The big opportunity for utilities
The next few years will bear witness to utilities across the country attempting to make bigger and bigger storage investments, Manghani said. If they don’t do it quickly, they run the risk of third party vendors taking control of the market.
But for many utilities, that means proving to state regulators that storage is a good investment. That can be a problem, Manghani said, because coming up with a reliable ROI number for a storage project is difficult. That’s because storage can provide so many disparate benefits to the grid — from voltage regulation to load smoothing and resiliency.
“You have to look at all the benefits storage can provide both from a reliability standpoint and if there are any wholesale market activities in which storage can participate,” Manghani said.
Utilities should “look for a way to stack these benefits together and allow a single entity or a group of entities to monetize those benefits and get paid for them,” he added.
“Once you get to a point where such rules and regulations exist and such market opportunities exist,” Manghani said, “you will see the right kind of players jumping in and come in with the right business models to own and operate these systems, and as a result provide not just wholesale market services, but reliability services such as resiliency."

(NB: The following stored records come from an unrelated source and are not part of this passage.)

First-principles data

Formula; Symmetry; Case; Theory; Remark; Result
Si0.5Ge0.5(100)-2×1 capped with one H per dimer atom; -; "etch step (*Ge)2Ge(OH)2 + H2O(g) → (*Ge)Ge(OH)3 + *GeH (H2O breaking the Ge-Ge back bond; once the site has reacted with 1 H2O), surface unit cell of 1.22 nm²"; transition-state theory on HSE06-D3(BJ)//r2SCAN+rVV10; "r2SCAN+rVV10 missed its lab check on barriers; one random arrangement of the alloy"; "log10(rate/s⁻¹) per free site, from the gas at 1 Torr and 25 °C -16.7; log10(rate/s⁻¹) per free site, from the gas at 1 Torr and 250 °C -8.4; log10(rate/s⁻¹) per free site, from the gas at 1 Torr and 600 °C -3.9; log10 of the unimolecular rate constant in s⁻¹ at 25 °C, adsorbed state to transition state -12.8; log10 of the unimolecular rate constant in s⁻¹ at 250 °C, adsorbed state to transition state -1.8; log10 of the unimolecular rate constant in s⁻¹ at 600 °C, adsorbed state to transition state 4.1"
bulk Ge (Fd-3m) containing Sb_Ge defects at a site fraction of 0.463% (2.0×10²⁰ cm⁻³); -; periodic arrangement of neutral dopant atoms, undoped bulk r2SCAN cell dimensions, without spin-orbit coupling, E_CBM evaluated at L; TASK on r2SCAN geometries; "the same calculation in HSE06 missed its lab check; the band edge that is followed isn't the host's outermost in this method"; calculated change in Eg with doping (host-like valence edge to host-like conduction edge) -0.006 eV
GaN (wurtzite), Ca content 16.7% and Zr content 16.7% of cation sites; -; zero stress, single Ga32Ca8Zr8N48 SQS, monodomain state; r2SCAN+rVV10; not checked against measurements; "e33 piezoelectric coefficient 1.50 C/m²; e31 piezoelectric coefficient -0.61 C/m²; e15 piezoelectric coefficient -0.31 C/m²; effective piezoelectric stress coefficient e31,f of a clamped film -1.40 C/m²"
neutral Cd atom interacting with a neutral Sb atom in vacuum; -; state: lowest found, ratio: interaction energy / unscreened nuclear repulsion energy; scalar-relativistic r2SCAN; not checked against measurements; "screening function Φ(R = 1.4 Å) 0.00196; screening function Φ(R = 1.5 Å) 0.00137; screening function Φ(R = 1.6 Å) 0.000964; screening function Φ(R = 1.8 Å) 0.000466; screening function Φ(R = 2 Å) 0.000211; screening function Φ(R = 2.2 Å) 8.44e-05"
the reaction Ru(dmbd)(CO)3* → Ru(CO)3* + dmbd* on Ru(0001) precovered with 0.6 dmbd per nm²; -; 1.59 nm² cell, dmbd: 2,3-dimethylbutadiene; r2SCAN+rVV10//rev-vdW-DF2; "the same calculation in rev-vdW-DF2 missed its lab check on clean surfaces' barriers; the clean surface's value is doubtful; DFT didn't follow the whole path"; ΔΔE_TS (covered − clean, each vs. gas phase) 0.21 eV
an extra Hf atom in amorphous Ta4N5; -; relaxed from the largest voids, mean over sites; RPBE on r2SCAN geometries; "not checked against measurements; a learned potential made the glass; the glass settled further at some sites"; heat of solution relative to bulk Hf -0.96 eV
*CH3NC(CH3)NCH2 + *O → *CH3NC(CH3)NCH + *OH on Co(0001); -; -; RPBE//rev-vdW-DF2; -; activation energy relative to the separately adsorbed reactants 1.01 eV
Si(111), with one H on each top Si atom, after replacing 7.8 H per nm² by Br; -; 1.15 nm² cell; r2SCAN+rVV10; from a provisional projection; "bond-averaged Br-Si ICOHP for added Br atoms with Si coordination number 1 -6.37 eV; avg. Br-Si bond order from ICOBI, added Br on 1 Si 0.94"
2H-MoS2; P6_3/mmc, #194; P_{S}–H_{i} center, 2H polytype, at the measured lattice, charge 0, atom: Mo with 1 P at 2.37 Å and 5 S at 2.40 to 2.42 Å, 2.4 Å from the defect; HSE06 ΔSCF on r2SCAN geometries; such values missed their lab check, which had only other elements; ΔBE(Mo 3d) vs. defect-free bulk -0.23 eV
amorphous SiO2 with 4.1×10¹⁴ OH/cm²; -; "reaction O-H* + Mo(PhEt)2 → O-Mo(PhEt)(PhEt·H)* (Mo(PhEt)2 = bis(ethylbenzene)molybdenum) at a full inhibitor layer of bis(dimethylamino)dimethylsilane (bound by SiMe2(NMe2)2 + H* → SiC4H12N* + C2H7N; 2.1 per nm²), less one molecule per cell,, 1.45 nm² surface unit cell"; ωB97M-V//r2SCAN+rVV10; "not checked against measurements; one patch of a glass that a learned potential made; the reference layer relaxed to a lower form; the slab has a lower form"; reaction energy with the products still adsorbed, referenced to the separated reactants -0.23 eV
heavily Sb-doped Si3Ge (P-4m2) with 2.08% substitution on the Si sublattice (7.5×10²⁰ cm⁻³); -; ordered alloy, periodic array of neutral dopants, site beside 2 Si and 2 Ge, at the undoped r2SCAN lattice, site symmetry mm2, no spin-orbit coupling; r2SCAN; "the same calculation in HSE06 missed its lab check; another form is close in energy, and other methods may prefer it"; "c-axis electron conductivity mass of the pristine host under equivalent rigid-band n-type doping 0.426 m0; optical effective mass perpendicular to the c axis (undoped host, rigid bands, same electron concentration) 0.453 m0"
bare CoSi2(111), ending in a Si-Co-Si trilayer; -; "surface Si atom (bonded to 3 Co and 2 Si, and to Cl and Zr of the adsorbate; 0.1 Å below the adsorbate-free surface's top heavy atom; one of 2 alike) beside reacted ZrCl4 (split into Cl3Zr (on Co and Si) and Cl (on Co and Si)), coverage 0.91 per nm²"; PBEsol ΔSCF on r2SCAN+rVV10 geometries; "its lab check passed, but had no case like this; other products may be lower"; "Fermi-referenced Si 2p3/2 XPS binding energy calibrated to a single measured peak 99.67 eV; XPS chemical shift of Si 2p3/2 from the substrate component 0.10 eV"
the aqueous cleavage of the Si-Cl bond of Si(SiH3)3-Cl (a cluster model of silicon after a halogen's etch) by water (helped by H3PO4); -; 3 further explicit waters, etchant at 1 mol/L, associative path; ωB97M-V/C-PCM//B3LYP-D4; this method missed its lab check; "Gibbs free energy barrier at 25 °C (largest rise from the reactants or any preceding minimum) 41.6 kJ/mol; log10 of the reaction rate per bond in 1/s from the Eyring equation at 25 °C with 1 M etchant 5.5"
Ge-I; -; Cu_{Ge}, lowest-energy configuration for each charge state; HSE06; -; "relaxation volume of the defect with charge -2, electron chemical potential at the VBM -1.0 Å3; relaxation volume of the defect with charge -2, electron chemical potential at the CBM -17.2 Å3; (dE_f/dε_∥)_min over orientations, (001) biaxial strain, tension positive, q = -2, EF = E_VBM -60 meV/%; upper bound over defect orientations of the formation energy change per unit tensile biaxial strain in the (001) plane, charge -2, Fermi level at VBM 39 meV/%; minimum ∂E_form/∂ε over orientations, uniaxial tension along [110] with lateral relaxation, charge state -2, Fermi level at Ev -30 meV/%; maximum strain derivative of the defect formation energy over orientations, uniaxial tension along [110], charge state -2, Fermi level at the VBM 19 meV/%"
bare W(110); -; "reaction Mo(cht)(CO)3 → C10H7MoO3* + H* (by C-H scission; Mo(cht)(CO)3 = tricarbonyl(cycloheptatriene)molybdenum), 1.13 nm² cell, gas at 10 Pa"; transition-state theory on optB88-vdW//r2SCAN+rVV10; "r2SCAN+rVV10 missed its lab check on sticking probabilities; the adsorbed molecule has a nearly broken bond"; "log10 of the net rate per site in s⁻¹ at 150 °C, ignoring competing reactions 4.2; log10 of the net rate per site in s⁻¹ at 250 °C, ignoring competing reactions 4.1; log10 of the net rate per site in s⁻¹ at 350 °C, ignoring competing reactions 4.1; log10 of the net rate per site in s⁻¹ at 450 °C, ignoring competing reactions 4.1"
gaseous Ru(NH3); -; name: ammineruthenium; binary-encounter-Bethe (BEB) theory on Hartree-Fock orbitals with an ωB97M-V threshold; "not checked against measurements; Hartree-Fock's electronic state may differ from DFT's; a ground state's spin is unsure"; "electron-impact ionisation rate coefficient for Maxwellian electrons at kT = 2 eV 3.1e-15 m³/s; electron-impact ionisation rate coefficient for Maxwellian electrons at kT = 3 eV 1.1e-14 m³/s; electron-impact ionisation rate coefficient for Maxwellian electrons at kT = 5 eV 3.5e-14 m³/s; electron-impact ionisation rate coefficient for Maxwellian electrons at kT = 10 eV 1.1e-13 m³/s"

Calculated properties

D022 Ga₃Nb by r²SCAN → V/N 16 Å^3/atom [experimental value: volume = 15.69 Å³/atom (diffraction)]
NaCl-type AsTb by r²SCAN+rVV10 → V/N 25 Å^3/atom [experimental value: volume = 24.73 Å³/atom (diffraction)]
rhombohedral AgF₂Li [R3̄m] by HSE06 → V/N 12 Å^3/atom
orthorhombic FO₃V₂ [Cmcm] by r²SCAN+U+rVV10 → V/N 10 Å^3/atom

Manghani pointed to Texas as the final market to watch for storage growth, mostly due to one company — Oncor. The utility has been lobbying the state legislature for months to alter Texas law so it can invest in 3-5 GW of grid-scale storage by 2018. Currently, state law prohibits transmission and distribution utilities from owning resources such as storage. If that changes, it could unlock a model for utilities across the nation looking into storage. However, it doesn't appear it will happen soon. The Dallas Business Journal reports that with the end of the Texas legislative session fast approaching, no lawmaker has filed a bill to change distribution system rules, perhaps due to opposition from generation companies.
The discussion over utility ownership of storage in Texas is an example of the frequent turf battles occurring in the last mile of the distribution system between utilities and third parties. As states explore what the utility role will be in the grid of the future, designating clear rules of the road for ownership of distributed energy resources will be crucial.
All in all, utilities should be excited about the opportunities that storage offers, Manghani said. Most often, the benefits of storage are “more tied to the utility side of the meter than to the customer.”
“If the utilities can understand the use cases that they can benefit from ... either from rate basing them or coming up with more deregulated business models, it’s more of an opportunity than a risk in my opinion,” he said.